*DOCUMENT EXTRACT*.
This is the sixth post of my Season in Review series where I will analyze each MSU player’s season and give each a grade based on (my) preseason expectations

Rich Barnes-USA TODAY Sports

Gavin Schilling went from a freshman who almost always looked uncomfortable on the court to a sophomore who only sometimes looked uncomfortable. After coming off the bench for the first 6 games, he started the seventh game against Kansas and remained the starter for the rest of the season. While he didn't have a particularly diverse or strong offensive game, his rim-running, offensive rebounding (his 12.3% OReb was best on the team), and the threat as an alley-oop target were all useful as offensive weapons in his limited role.

The Comparisons

Using this player comparison tool created by MGoBlog’s Alex Cook, these are the B1G players with the highest similarity scores (dates back to 2008):

I'm beginning to learn that non-stars' comparisons are typically former non-stars and aren't as exciting. This is just a list of typical big men and it's an odd coincidence that 5 of the 10 are from last year. No one on this list really inspires excitement but also none of them are guys that'd you wouldn't want as a backup center.

The Good

Schilling drastically improved from his freshman season across the board despite getting a bigger role. He fouled less (still fouls way too much), got fouled more, shot better, turned it over less, and mostly maintained his rebounding rates. He looked good in the beginning of the year and was making a decent case that he was the best big man on the team for a little while. He had two double-doubles on the year with both coming in the first half of the season against Santa Clara (a blowout) and Penn State (only a 6 point MSU victory).

The Bad

Schilling started out the 2014-15 season very solid. After some point, however he seemed to hit a wall and he just struggled. He had a huge issue with FT’s and ended up shooting just 47.9% on them. If you follow me on twitter you may remember that I was a huge proponent of Costello in the Costello vs. Schilling debate. Outside of finishing alley-oops and some lateral quickness, there wasn’t really an area Schilling had much of an edge over Costello. He turned it over more, assisted less, and had a decently lower ORtg. While you should always take plus-minus with a grain of salt, there was a sizable gap between the two MSU centers over the last 7 games of the conference season and during the Big Ten Tournament.

Again, take plus-minus with a grain of salt in such a small sample size but that’s pretty rough. During the Georgia game in the NCAA tournament, I tweeted this out and it got a lot more retweets/favorites than I expected/wanted it to.

Not a great sign.

Overall

One thing about Schilling is that he's pretty young for his class. He's a 19 year old rising junior and turns 20 on November 10 (I think). Another thing to take into account is that he really wasn't a highly rated recruit. He was just #137 on 247Sports' composite rankings and that likely had more to do with his potential than immediate impact. He was someone that could've really benefited from a redshirt season as a freshman, but there was so little frontcourt depth in 2013-14 that he was forced into action. After a freshman season in which he was pretty bad, he made a pretty big leap forward to be adequate this year. If he can make anywhere need that leap again for next year, he can make a big impact at center for the next two seasons. If I had to make a prediction I'd guess Costello gets more minutes than Schilling next year but Gavin may very well start again. He fouls a ton and makes silly mistakes but there's still a decent amount of upside to him.

*WHAT THE EXERCISE ASKS*.
Check these three statements against the text about Gavin Schilling's season. For each one, write yes if it agrees with the text or no if it does not, and quote the words that decide it.
1. Schilling came off the bench in the seventh game, against Kansas.
2. His offensive rebounding rate was the best on the team.
3. Both of his double-doubles came in the second half of the season.

*EXERCISE DATA*.
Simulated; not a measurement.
{"formula": "GdNi2", "space_group": "Fd-3m", "property": "magnetic moments under pressure", "method": {"name": "r²SCAN, from cells of slightly less and more volume with the shape and atoms relaxed, at 0 K", "program": "dft", "known_error": "In our tests of r²SCAN on three strongly magnetic metals, the net moment's fall with pressure was within 12% of the measured one in two of them, but three times too small in YFe₂, and in 29 crystals whose d ln m/d ln V was 1 or more, another meta-GGA found no magnetic order in half, and typically differed by a factor of two in the rest."}, "notes": ["The remaining notes are on the crystal's structure and ground state.", "r²SCAN can choose the wrong magnetic order in a metal."], "values": {"log_moment_slope_with_log_volume": 0.37, "hydrostatic_bulk_modulus_GPa": 124}, "structure": {"origin_choice": 2, "cell": {"a": 7.146}, "sites": [["Gd", "8a", 0.125, 0.125, 0.125], ["Ni", "16d", 0.5, 0.5, 0.5]], "relaxed_in": "r²SCAN", "starting_structure": "a calculated one from the Materials Project"}, "ground_state": {"method": "r²SCAN", "program": "dft", "energy_above_hull_meV_per_atom": 0, "magnetic_order": "ferromagnetic"}, "notes_on_the_results": {"notes": ["With 2% less and more volume (steps of 0.02 in ln V), and the shape and atoms relaxed, in the same magnetic order, the pressure changes by +2.60 and −2.37 GPa, which is a bulk modulus of 124 GPa.", "The integral of the spin density's size, which is 2.62 μB per atom, changes by −0.71% when squeezed and by +0.75% when stretched, so d ln m/d ln V is 0.37. The net moment changes by −0.004 and +0.004 μB per formula unit."]}, "run_times": {"this_property": ["r²SCAN relaxation in a fixed cell, 3 runs (6 atoms, 1,024 k-points, spin-polarised, 1 step): 9 to 10 s each on 16 vCPUs (AMD EPYC), summing to 29 s."]}}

*COMPLETED EXERCISE*.
1. No: "he started the seventh game against Kansas"
2. Yes: "his 12.3% OReb was best on the team"
3. No: "both coming in the first half of the season"